*** Excerpt to read Section Begins ***

ROC with cross-validation for linear regression in R - r

A two-part question: I'm trying to figure out: (1) how to generate a ROC curve for a linear regression using lm() (properly, if it's even right??), and (2) how to do it with k-fold cross validation so I may get the mean ROC curve (and AUC).
If the outcome is a continuous variable, it has to be converted into a binary variable, right? Normally I would fit a logistic regression model using glm(..., family = 'binomial') instead, but is it the most appropriate way? (It seems like I'm just fitting a different model.)
I would like something like this plot below from the cvAUC package's rdrr.io website (red line is the mean ROC curve, dotted lines are k-fold ROC curves), but I'm not sure how to get there with my data.
Example with data(USArrests):
library(dplyr)
library(pROC)
data(USArrests)
# create train and test sets
set.seed(2021)
dat <- mutate(USArrests, index=1:nrow(USArrests))
train.dat <- sample_frac(dat, 0.5) # splits `dat` in half
test.dat <- subset(dat, !dat$index %in% train.dat$index) # uses other half to test
# trying to build predictions with lm()
fit <- lm(Murder ~ Assault, data = train.dat)
predicted <- predict(fit, test.dat, type = "response")
# roc curve
roc(test.dat$Murder ~ predicted, plot = TRUE, print.auc = TRUE) # AUC = 1.000
The code above gets results, but gives a warning:
Warning message:
In roc.default(response, m[[predictors]], ...) :
'response' has more than two levels. Consider setting 'levels' explicitly or using 'multiclass.roc' instead
I don't know what to do from its suggestion. It also got an AUC = 1.000 -- is this approach wrong, and why?
Moreover, it's only working with one train/test set. I'm not sure how to train with k-fold sets. I think I have to combine it with caret::train() somehow. I tried with the ROC solutions for random forest models from ROC curve from training data in caret, but it is not working with my code.
Example:
library(caret)
library(MLeval)
train_control <- trainControl(method = "cv", number = 10, savePredictions = TRUE)
rfFit <- train(Murder ~ Assault, data = USArrests, trControl = train_control, method = "lm")
rfFit$pred$mtry # NULL
res <- MLeval::evalm(rfFit) # error with error message below
MLeval: Machine Learning Model Evaluation
Input: caret train function object
Not averaging probs.

*** Excerpt to read Section Ends ***

According to the thread on ROC curves above, what does the red line stand for in the plot from the cvAUC package's rdrr.io website? Please answer in a few words.

*** Data block Section Begins ***

First-principles data

Task: estimate the DFT (r2SCAN) result for a substitutional zinc impurity at the palladium site (next to 2 Co and 10 Pd) in CoPd₇ intermetallic in No. 225 (1 out of 28).
Answer: density of states within about 0.4 eV of the Fermi level 0.902 states/eV per atom, spin polarisation near the Fermi level -39.80 %, net spin moment of the cell 18.26 μB and largest spin moment on one atom 2.402 μB

Q: What does WC give for the (10-10) surface of LiSnS2 in R-3m (6.5 Å film) (remark: doubtful)?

*** Data block Section Ends ***

→ Your response: The mean ROC curve.